Careful Words

mortality (n.)

  Child of mortality, whence comest thou? Why is thy countenance sad, and why are thine eyes red with weeping?

Mrs Barbauld (1743-1825): Hymns in Prose. xiii.

How gladly would I meet

Mortality my sentence, and be earth

Insensible! how glad would lay me down

As in my mother's lap!

John Milton (1608-1674): Paradise Lost. Book x.

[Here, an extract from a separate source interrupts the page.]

Calculated properties

Measurements on unstrained Ga4 O7 Sr1 (C2/c) find a volume of 14.11 Å³/atom (diffraction). According to MACE-MPA-0+D3(BJ) (machine-learned potential), Ga4 O7 Sr1 in C2/c (+0.8% uniaxial strain along [001]) has a volume of 14.6 Å^3/atom. According to vdW-DF3-opt2, Br2 Cl1 I3 Rb2 Zr1 in Cm (+1% uniaxial strain along [001]) has an E_strain of 0.231 meV/atom and an axial stress under uniaxial loading (tensile positive) of 0.208 GPa. According to r2SCAN+SOC, Al1 Nb6 Sn1 in Pm-3 has a ΔEf of -0.23 eV/atom. At the r2SCAN+D3(BJ) level, Ag1 Nb3 O8 in C2/c shows a me* of 1.62 m₀. At the HISS level, TaAu in P4/mmm (on the lattice of TaPt) shows a DOS near EF (about ±0.2 eV) of 0.464 states/eV per atom and a mean carrier speed at the Fermi energy of 8.438 10⁵ m/s. According to AM05, As1 Lu1 O4 in P4/nbm has a ΔEf of -2.21 eV/atom. According to BEEF-vdW, Rb2ZnGeSe4 in I-42m has an incompressibility of 19 GPa. At the CHGNet 0.3.0 (machine-learned potential) level, Ga1 Li1 S1 Se1 in I212121 (remark: without LO-TO splitting) shows a maximum zone-center phonon frequency (no LO-TO splitting) of 285 cm^-1. According to r2SCAN, Pd3 Rh1 in I4/mmm (on the lattice of RhCu3) has a DOS near EF (about ±0.2 eV) of 1.507 states/eV per atom, a mean carrier speed at the Fermi energy of 3.229 10⁵ m/s, a product of resistivity and electron mean free path, averaged over directions of 4.612 10⁻¹⁶ Ω m², an in-plane ρλ product of 4.284 10⁻¹⁶ Ω m² and a ρλ figure of merit for c-axis transport of 5.448 10⁻¹⁶ Ω m². At the r2SCAN level, Al2 Cu2 Ga1 in P-3m1 shows a ρ(300 K) of 8.6 μΩ·cm. In the lab, MnPd (P4/mmm) shows an ordered moment of 4.4 μB (for Mn, neutron diffraction). According to HISS, B2 MnPd in Pm-3m (remark: not the ground state) has a DOS near EF (about ±0.2 eV) of 0.354 states/eV per atom, a spin polarisation in the vicinity of the Fermi level of -23.14 % and a largest on-site spin moment of 4.564 μ_B. According to r2SCAN+SOC, Al2 Nb2 Ru5 Ti1 in P4/mmm has a volume of 14.6 Å^3/atom. At the SevenNet-l3i5 (machine-learned potential) level, Pd3 Si2 in R-3m (remark: without LO-TO splitting) shows a maximum zone-center phonon frequency (no LO-TO splitting) of 379 cm^-1. At the PBEsol level, Nb1 O8 Si2 Y1 in I-4 shows an incompressibility of 224 GPa. According to TPSSh, Be1 Hg3 Te4 in I-42m has a volume of 32.0 Å^3/atom. At the optB86b-vdW level, Ge1 Pb1 Si2 Sn4 in Cm (remark: doubtful: it includes the strain energy of another functional's geometry) shows an energy of mixing ΔE_mix (reference states: Sn2GeSi and Sn2PbSi, both in space group C2/m) of 7.565 meV/atom. At the MACE-MPA-0 (machine-learned potential) level, As2 Sc3 Se1 in Immm shows a ΔEf of -1.50 eV/atom. According to LDA, Cu5 Rh1 in Cmmm (+3.6% shear strain between [100] and [001]) has a DOS near EF (about ±0.2 eV) of 0.472 states/eV per atom. At the optB88-vdW level, MgHg3Te4 in R3m (remark: doubtful: the cell isn't fully relaxed) shows a volume of 36.9 Å^3/atom. At the r2SCAN level, PdCu2 in C2/m (-1.2% uniaxial strain along [100]) (remark: without LO-TO splitting) shows a maximum zone-center phonon frequency (no LO-TO splitting) of 245 cm^-1. At the PBEsol level, Cd1 Hg4 Mg1 Te6 in P3m1 (+0.5% biaxial strain in the (0001) plane) shows a lowest optical-branch frequency at the BZ center (negative for an imaginary mode) of 14.77 cm^-1. At the PBEsol level, Sc2SiGeO7 in Cm (-2.25% biaxial strain in the (001) plane) shows an E_strain of 7.084 meV/atom and an average in-plane stress (tensile positive) of -4.385 GPa. At the PBEsol level, Lu2Se3 in C2/c shows a lowest optical-branch frequency at the BZ center (negative for an imaginary mode) of 54.56 cm^-1. At the SCAN+rVV10 level, Mo7 Ta1 in P4/mmm shows a volume of 15.7 Å^3/atom.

Line 775.

How fading are the joys we dote upon!

Like apparitions seen and gone.

But those which soonest take their flight

Are the most exquisite and strong,—

Like angels' visits, short and bright;

Mortality's too weak to bear them long.

John Norris (1657-1711): The Parting.

The clouds that gather round the setting sun

Do take a sober colouring from an eye

That hath kept watch o'er man's mortality.

William Wordsworth (1770-1850): Ode. Intimations of Immortality. Stanza 11.

Since brass, nor stone, nor earth, nor boundless sea,

But sad mortality o'ersways their power,

How with this rage shall beauty hold a plea,

Whose action is no stronger than a flower?

William Shakespeare (1564-1616): Sonnet lxv.

  To smell to a turf of fresh earth is wholesome for the body; no less are thoughts of mortality cordial to the soul.

Thomas Fuller (1608-1661): Holy and Profane State. The Virtuous Lady.

Who then to frail mortality shall trust

But limns on water, or but writes in dust.

William Shakespeare (1564-1616): The World.